Ironically, as I know most of you will interested in the SA-1 primarily as a headphone amplifier, I actually enjoyed this device most as a preamplifier. As such, I think it was an oversight by SiNGXeR not to include a remove, at least for volume adjustments. Even though most will likely buy this for use as a headphone amplifier in a desktop environment, it did sound good enough as a preamplifier to be used in a speaker setup as well. Given this, I’d call the lack of a remote as a miss opportunity by SiNGXeR here.
With regard to its ability to drive a load as a headphone amplifier, this thing seemed to top out with around a 300 Ohm headphone, with something like say the Sennheiser 6XX. And, while I was able to drive the 6XX both in balanced and unbalanced operation, it sounded notably fuller when ran off of the balanced connection of the SA-1.
Given the SA-1’s form factor and utility, the likely comparison here is with the THX AAA 789, a device that as it turns out is about half the cost of the SA-1 and also, as it works out, about twice as powerful as the SiNGXeR, even if the SA-1 is constructed slightly better. In other words, the SA-1 has about as much power as the 789 does in single ended operation, and about half-as-much as the THX amp does in balanced operation. This was pretty consistent across headphones. For example, the Beyerdynamic DT880 SE 600 Ohm variant performed similarly in balanced operation on the SA-1 as it did when being driven unbalanced by the 789. Notably neither device pushed these cans particularly well, but the 789 did have more power behind it in balanced operation than the SiNGXer did.

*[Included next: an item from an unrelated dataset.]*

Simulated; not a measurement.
{"material": "amorphous SiO₂/largely crystalline HfO₂ with an oxide layer of 75% Sn and 25% C", "family": "dipole layers between amorphous silica and largely crystalline hafnia", "design": {"dopant": "C", "codopant": "Sn", "share": 75}, "added_cations_1e14_per_cm2": {"C": 1.81, "Sn": 5.44}, "method": "Learned potentials made this structure. NEP89 quenched the two films, and PET-MAD relaxed them, and then, with every mass set to 25 u, melted the middle of the stack at 5000 K, held it at 3200 K for 4.5 ps, cooled it to 1400 K in 9 ps and then to 100 K, and relaxed it. r²SCAN at 500 eV (PAW, Γ point, dipole correction) then relaxed it for up to 12 steps, towards 0.12 eV/Å. Atoms tagged 0 stayed where the potentials put them, and those tagged 2 moved as one body. The undoped stacks' and crystalline oxides' values were calculated beforehand in the DFT code, with the same PAW files. A threshold shift is the vacuum step of a blank, which is the same stack with a layer of HfO₂, less this stack's. In trials with C alone, no chain of bonds joined the silica to the hafnia in 12 of 16 cells. The shift of such a cell is that of two separate faces with the oxide between them, and not of a bonded gate stack. About half of the carbon was free CO₂.", "check_against_measurements": "This method missed its check: for six elements, differences between mean shifts were 0.32 V off, where 0.25 was allowed and predicting no change gives 0.44. That supports a large change's direction, and not its size. The other quantities are unchecked. No measured shift was compared for C. No measured shift was compared for Sn.", "limits": "There is no silicon channel, gate metal or fixed charge, and the layer was put at the interface by hand. The potentials have no explicit long-range electrostatics. PET-MAD's energies favour large dipoles more than r²SCAN's do, so it probably exaggerates differences between layers. The slab's free faces can set its gap. The melt's height is fixed by an assumed volume for each oxide, which the added thickness mostly repeats.", "note": "This is one small glass. Its step scatters from glass to glass by 0.6 to 1.2 V, depending on the layer, so only the mean of many is a prediction. A state's shares are as the DFT code divides it among the atoms, and another division would give other shares.", "zero_of_the_shifts": "The blank only adds HfO₂ to HfO₂, which should shift nothing, yet its vacuum step lies 0.26 ± 0.05 V from that of the stack with no layer, for an unknown cause. So the zero of these shifts is unsure by about that much, and those from the blank were mostly more negative than the measured ones. This layer's mean shift is negative from the blank and positive from the stack with no layer, so the calculation doesn't show which way it moves a threshold.", "threshold_shift_of_all_cells_V": {"mean": -0.036, "standard_error": 0.083, "cells": 109, "mean_from_the_stack_with_no_layer": 0.243}, "r2SCAN": {"vacuum_step_hafnia_less_silica_eV": -2.794, "slab_gap_eV": 2.466, "highest_filled_state_shares": {"O": 0.96, "Si": 0.03, "Hf": 0.0, "Sn": 0.01, "C": 0.0}, "lowest_empty_state_shares": {"O": 0.57, "Si": 0.01, "Hf": 0.12, "Sn": 0.31, "C": 0.0}, "threshold_shift_V": 1.371, "largest_force_left_eV_per_angstrom": 0.112, "dopants": {"C": {"effective_coordination_number": 1.99, "oxygen_bond_angstrom": 1.161, "share_of_its_oxygens_on_Si": 0.0, "share_of_its_oxygens_on_Hf": 0.25}, "Sn": {"effective_coordination_number": 4.7, "oxygen_bond_angstrom": 2.018, "share_of_its_oxygens_on_Si": 0.46, "share_of_its_oxygens_on_Hf": 0.46}}, "Si_O_Si_bridges": 40, "oxygens_on_one_Si": 16, "O_O_bonds": 0}, "structure_from_the_learned_potentials": {"cell_angstrom": [10.5, 10.5, 30.0], "elements": "O O Si O O O O O O Si Si O Si Si Si O O O Si O O O Si O O O Si Si O O Si O O O Si O Si O O Si O O O O O Si O Si O Si Si O O Si Si Si O O O O O Si O O O O Si Si O O O O Hf Hf O Hf O O Hf O Hf O O Hf Hf O Hf O Hf O O O O O O Hf O O O O O Hf O Hf O O Hf Hf O O Hf O O O O O O O O O Hf O O O O Hf O O Hf Hf Hf O O Hf O Hf Hf O O O O O Hf O Sn O O Sn O O O Sn Sn C O O Sn O Sn C O O O O O O O O", "tags": "100001000111110101000100000111101001000111011101100111001001000100101010111212121111222121222211111122111121212122212122121122121111222222221122111111111111111111111111", "positions_angstrom": [[5.206, 4.34, 10.321], [2.27, 1.735, 8.579], [4.449, 5.534, 6.381], [8.019, 7.15, 5.389], [8.524, 3.012, 6.613], [9.817, 5.677, 10.393], [5.318, 6.712, 5.64], [0.569, 9.319, 8.829], [6.514, 10.289, 7.879], [2.981, 0.813, 9.742], [1.615, 8.534, 14.146], [5.761, 8.724, 9.874], [2.425, 0.572, 12.68], [6.342, 7.844, 15.918], [6.81, 8.898, 8.696], [8.431, 2.806, 17.867], [5.598, 1.404, 6.016], [8.325, 9.051, 9.311], [6.651, 0.181, 6.281], [6.735, 7.722, 7.586], [9.37, 0.597, 8.032], [1.687, 9.679, 13.006], [8.494, 4.187, 7.726], [1.124, 5.967, 8.504], [9.398, 8.479, 7.08], [2.342, 7.92, 7.358], [1.857, 1.486, 6.991], [9.882, 4.005, 10.31], [4.456, 1.252, 10.284], [2.33, 7.206, 13.541], [5.118, 3.216, 16.879], [7.057, 4.287, 8.426], [3.853, 5.498, 12.391], [2.818, 5.676, 6.287], [5.484, 4.293, 8.771], [8.251, 2.778, 14.61], [4.62, 2.615, 6.514], [8.17, 0.663, 5.844], [8.886, 5.684, 7.31], [5.573, 8.078, 11.333], [4.062, 0.512, 12.758], [6.112, 6.523, 11.435], [1.88, 10.378, 6.759], [3.97, 8.057, 11.621], [1.966, 1.622, 13.859], [0.951, 5.689, 10.085], [4.791, 5.529, 7.976], [3.019, 6.851, 12.128], [6.501, 8.713, 12.501], [1.972, 9.331, 7.992], [1.638, 6.504, 7.038], [9.025, 3.211, 11.392], [9.49, 9.012, 11.902], [5.016, 4.492, 11.918], [9.27, 1.555, 6.709], [6.573, 7.714, 5.967], [1.897, 6.619, 10.974], [0.367, 1.914, 6.432], [4.869, 4.063, 5.781], [6.514, 1.526, 12.017], [4.868, 2.918, 8.115], [9.285, 6.987, 6.427], [3.149, 9.836, 8.984], [6.428, 4.499, 12.8], [9.59, 3.572, 8.754], [6.321, 9.27, 5.494], [4.904, 1.568, 11.83], [9.541, 9.507, 8.336], [2.055, 0.868, 11.107], [3.066, 2.214, 6.194], [1.041, 4.063, 10.435], [0.346, 6.641, 6.036], [4.895, 4.233, 20.394], [8.419, 4.236, 20.508], [1.291, 0.639, 18.993], [3.173, 0.623, 23.074], [4.928, 0.559, 18.982], [8.423, 9.715, 22.595], [4.83, 9.715, 20.52], [6.672, 7.31, 24.609], [10.333, 2.002, 18.428], [8.536, 0.538, 18.921], [10.131, 5.562, 20.944], [2.134, 2.34, 15.659], [10.173, 5.871, 23.085], [3.169, 4.497, 24.559], [8.426, 3.206, 24.182], [8.629, 6.085, 13.894], [4.924, 8.458, 24.179], [8.35, 5.476, 18.97], [1.424, 6.987, 22.793], [4.922, 1.742, 22.788], [4.923, 6.989, 22.791], [3.171, 9.747, 24.542], [9.455, 5.271, 16.385], [8.622, 9.719, 20.472], [10.236, 0.322, 21.042], [6.618, 5.554, 20.932], [0.121, 8.208, 14.544], [10.458, 8.457, 20.15], [10.171, 7.309, 24.608], [3.173, 5.87, 23.085], [3.166, 0.479, 20.866], [1.4, 4.413, 20.386], [7.754, 8.366, 15.262], [6.712, 0.012, 20.9], [6.672, 5.873, 23.082], [3.078, 1.777, 19.136], [10.177, 2.056, 24.602], [10.06, 3.14, 20.155], [8.423, 8.461, 24.18], [5.224, 8.099, 19.484], [8.428, 4.465, 22.602], [1.427, 1.741, 22.783], [1.418, 9.712, 22.595], [0.381, 2.241, 16.542], [6.675, 9.753, 24.551], [1.783, 5.046, 15.616], [4.928, 9.714, 22.596], [10.178, 4.499, 24.56], [1.465, 9.699, 20.445], [3.173, 2.053, 24.609], [6.702, 3.017, 20.133], [1.43, 6.06, 19.111], [4.918, 4.463, 22.603], [4.922, 3.206, 24.184], [2.477, 9.073, 15.418], [6.673, 4.5, 24.553], [3.291, 7.049, 19.421], [3.546, 9.649, 16.879], [9.939, 6.874, 19.023], [3.182, 5.609, 20.949], [8.422, 6.99, 22.791], [10.175, 0.622, 23.076], [6.673, 2.059, 24.605], [1.423, 8.456, 24.18], [6.673, 0.624, 23.077], [3.175, 7.307, 24.611], [10.172, 9.751, 24.55], [8.424, 1.741, 22.789], [1.594, 3.19, 18.705], [3.194, 3.122, 20.662], [1.426, 3.205, 24.181], [1.423, 4.461, 22.6], [9.322, 7.118, 15.523], [5.994, 1.821, 16.838], [9.166, 0.634, 12.773], [8.103, 3.905, 16.203], [8.096, 7.95, 19.699], [10.033, 7.68, 17.312], [6.222, 4.369, 16.619], [7.679, 2.919, 12.771], [6.985, 6.865, 13.242], [2.506, 5.739, 16.195], [3.841, 3.378, 15.914], [3.191, 6.446, 16.807], [6.81, 1.569, 18.647], [4.839, 5.684, 19.006], [6.645, 6.701, 19.093], [9.313, 10.064, 12.335], [5.678, 6.911, 14.756], [6.84, 6.972, 17.184], [3.072, 8.386, 20.898], [4.386, 3.029, 12.307], [5.321, 8.999, 16.439], [2.697, 8.81, 18.461], [4.55, 3.177, 18.468], [3.009, 1.09, 16.961]]}, "structure_after_r2SCAN": {"cell_angstrom": [10.5, 10.5, 30.0], "elements": "O O Si O O O O O O Si Si O Si Si Si O O O Si O O O Si O O O Si Si O O Si O O O Si O Si O O Si O O O O O Si O Si O Si Si O O Si Si Si O O O O O Si O O O O Si Si O O O O Hf Hf O Hf O O Hf O Hf O O Hf Hf O Hf O Hf O O O O O O Hf O O O O O Hf O Hf O O Hf Hf O O Hf O O O O O O O O O Hf O O O O Hf O O Hf Hf Hf O O Hf O Hf Hf O O O O O Hf O Sn O O Sn O O O Sn Sn C O O Sn O Sn C O O O O O O O O", "tags": "100001000111110101000100000111101001000111011101100111001001000100101010111212121111222121222211111122111121212122212122121122121111222222221122111111111111111111111111", "positions_angstrom": [[5.164, 4.214, 10.316], [2.27, 1.735, 8.579], [4.449, 5.534, 6.381], [8.019, 7.15, 5.389], [8.524, 3.012, 6.613], [9.864, 5.628, 10.446], [5.318, 6.712, 5.64], [0.569, 9.319, 8.829], [6.514, 10.289, 7.879], [3.014, 0.808, 9.701], [1.616, 8.34, 13.97], [5.755, 8.767, 9.88], [2.456, 0.357, 12.555], [6.348, 7.549, 15.686], [6.81, 8.898, 8.696], [8.335, 2.419, 17.824], [5.598, 1.404, 6.016], [8.327, 9.043, 9.313], [6.651, 0.181, 6.281], [6.735, 7.722, 7.586], [9.37, 0.597, 8.032], [1.736, 9.44, 12.796], [8.494, 4.187, 7.726], [1.124, 5.967, 8.504], [9.398, 8.479, 7.08], [2.342, 7.92, 7.358], [1.857, 1.486, 6.991], [9.901, 3.958, 10.314], [4.493, 1.209, 10.261], [2.312, 6.968, 13.463], [5.069, 2.787, 16.67], [7.057, 4.287, 8.426], [3.928, 5.35, 12.39], [2.818, 5.676, 6.287], [5.484, 4.293, 8.771], [8.25, 2.836, 14.654], [4.62, 2.615, 6.514], [8.17, 0.663, 5.844], [8.886, 5.684, 7.31], [5.646, 7.989, 11.279], [4.091, 0.305, 12.674], [6.254, 6.459, 11.191], [1.88, 10.378, 6.759], [4.057, 7.898, 11.637], [1.928, 1.358, 13.733], [0.983, 5.615, 10.062], [4.791, 5.529, 7.976], [3.095, 6.69, 12.079], [6.558, 8.535, 12.501], [1.972, 9.331, 7.992], [1.638, 6.504, 7.038], [9.062, 3.15, 11.412], [9.329, 9.188, 11.952], [5.007, 4.28, 11.905], [9.27, 1.555, 6.709], [6.573, 7.714, 5.967], [2.001, 6.495, 10.912], [0.367, 1.914, 6.432], [4.869, 4.063, 5.781], [6.548, 1.416, 12.05], [4.868, 2.918, 8.115], [9.285, 6.987, 6.427], [3.149, 9.836, 8.984], [6.471, 4.386, 12.692], [9.59, 3.572, 8.754], [6.321, 9.27, 5.494], [4.941, 1.411, 11.817], [9.541, 9.507, 8.336], [2.073, 0.812, 11.047], [3.066, 2.214, 6.194], [1.062, 3.987, 10.395], [0.346, 6.641, 6.036], [4.735, 3.687, 20.032], [8.303, 3.582, 20.06], [1.171, 0.092, 18.643], [3.025, 0.015, 22.666], [4.743, -0.04, 18.559], [8.275, 9.107, 22.187], [4.654, 9.126, 20.127], [6.524, 6.702, 24.2], [10.191, 1.408, 18.119], [8.383, -0.051, 18.509], [9.951, 4.988, 20.503], [2.006, 2.069, 15.506], [10.025, 5.262, 22.677], [3.021, 3.888, 24.151], [8.278, 2.598, 23.774], [8.656, 5.88, 13.848], [4.776, 7.85, 23.771], [8.153, 4.866, 18.529], [1.276, 6.379, 22.385], [4.774, 1.133, 22.38], [4.776, 6.381, 22.382], [3.023, 9.139, 24.134], [9.533, 5.206, 16.448], [8.502, 9.097, 20.062], [10.084, -0.272, 20.624], [6.48, 4.961, 20.521], [0.1, 8.082, 14.337], [10.323, 7.845, 19.778], [10.024, 6.701, 24.2], [3.025, 5.262, 22.677], [3.02, -0.102, 20.495], [1.242, 3.875, 19.999], [7.729, 8.214, 15.131], [6.559, -0.557, 20.458], [6.524, 5.265, 22.674], [2.913, 1.264, 18.834], [10.029, 1.448, 24.194], [10.012, 2.533, 19.891], [8.275, 7.852, 23.772], [5.098, 7.517, 19.14], [8.28, 3.857, 22.194], [1.279, 1.132, 22.375], [1.271, 9.104, 22.187], [0.196, 1.775, 16.276], [6.527, 9.144, 24.143], [1.611, 4.38, 15.149], [4.78, 9.105, 22.188], [10.03, 3.891, 24.151], [1.316, 9.093, 20.038], [3.025, 1.445, 24.2], [6.536, 2.394, 19.868], [1.287, 5.54, 18.705], [4.771, 3.855, 22.195], [4.774, 2.598, 23.775], [2.478, 8.861, 15.232], [6.526, 3.891, 24.145], [3.131, 6.497, 19.047], [3.563, 9.347, 16.708], [9.784, 6.302, 18.52], [3.036, 5.054, 20.554], [8.274, 6.381, 22.383], [10.027, 0.013, 22.667], [6.525, 1.451, 24.196], [1.275, 7.848, 23.772], [6.525, 0.016, 22.668], [3.028, 6.699, 24.203], [10.024, 9.142, 24.142], [8.276, 1.132, 22.38], [1.469, 2.682, 18.329], [3.019, 2.582, 20.358], [1.278, 2.597, 23.773], [1.275, 3.853, 22.192], [9.319, 7.034, 15.361], [5.931, 1.386, 16.569], [9.075, 0.732, 13.023], [8.111, 3.829, 16.335], [7.968, 7.306, 19.371], [10.005, 7.621, 17.133], [6.162, 3.981, 16.63], [7.735, 2.802, 12.796], [7.041, 6.602, 13.035], [2.323, 5.15, 15.67], [3.806, 3.033, 15.718], [2.963, 5.927, 16.23], [6.654, 0.978, 18.373], [4.655, 5.15, 18.611], [6.48, 6.121, 18.718], [9.176, 10.198, 12.477], [5.708, 6.636, 14.516], [6.901, 6.568, 16.868], [2.927, 7.79, 20.558], [4.402, 2.847, 12.358], [5.307, 8.62, 16.299], [2.657, 8.351, 18.174], [4.447, 2.62, 18.231], [2.903, 0.759, 16.725]]}, "run_times": ["melt and quench of 2 cells with the learned potential PET-MAD, 64 runs (168 atoms): 2,251 to 5,944 s each on 4 vCPUs (AMD EPYC, Intel Xeon).", "r²SCAN relaxation, 119 runs (168 atoms): 182 to 920 s each on 16 vCPUs (AMD EPYC, Intel Xeon).", "HSE06 single point, 4 runs (168 atoms): 528 to 928 s each on 16 vCPUs (AMD EPYC, Intel Xeon)."]}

In sonic comparison to the THX AAA 789, the SiNGXeR delivers slightly larger images within its sonic picture, with a fuller sound, a thicker and warmer tonality, and bolder, more forward character. Individual notes sound more “deadened” or “flattened-out.” They have less of a leading edge, but also a hazier quality to them. The staging is slightly smaller in comparison, as well, but separation is more apparent. Having said that, in the end, these devices are more similar than they are different, and it will likely come down to personal preference, which one prefers, rather than one being objectively better than the other. Still, the SA-1 was less hit or miss regarding its ability to synergize with my particular headphone collection, and paired better across a variety of devices. For example, the Aeon Open X sounded just “so,so,” or underdriven, on the 789, yet became gloriously alive on the SiNGXeR. And with IEMs, the SA-1 provided a more transparent, blacker background with less interference in comparison to the 789, even when the SA-1 was permanently set operate in high gain.
Ultimately, as one picks their favorite reference amplification flavor between the two, it will be up to that specific buyer to justify the price difference between the SA-1 and the 789; as I’ve already said, these devices are more similar than they are different. Yet, to the right person, with the right head-fi stable of gear, the SA-1 might be just what the doctor ordered to complement their setup. So even though I’m sticking with my 789 given the $320 dollar price difference between the two, I might end up choosing the SA-1 for myself if price were no object. And with that, I’m out for now.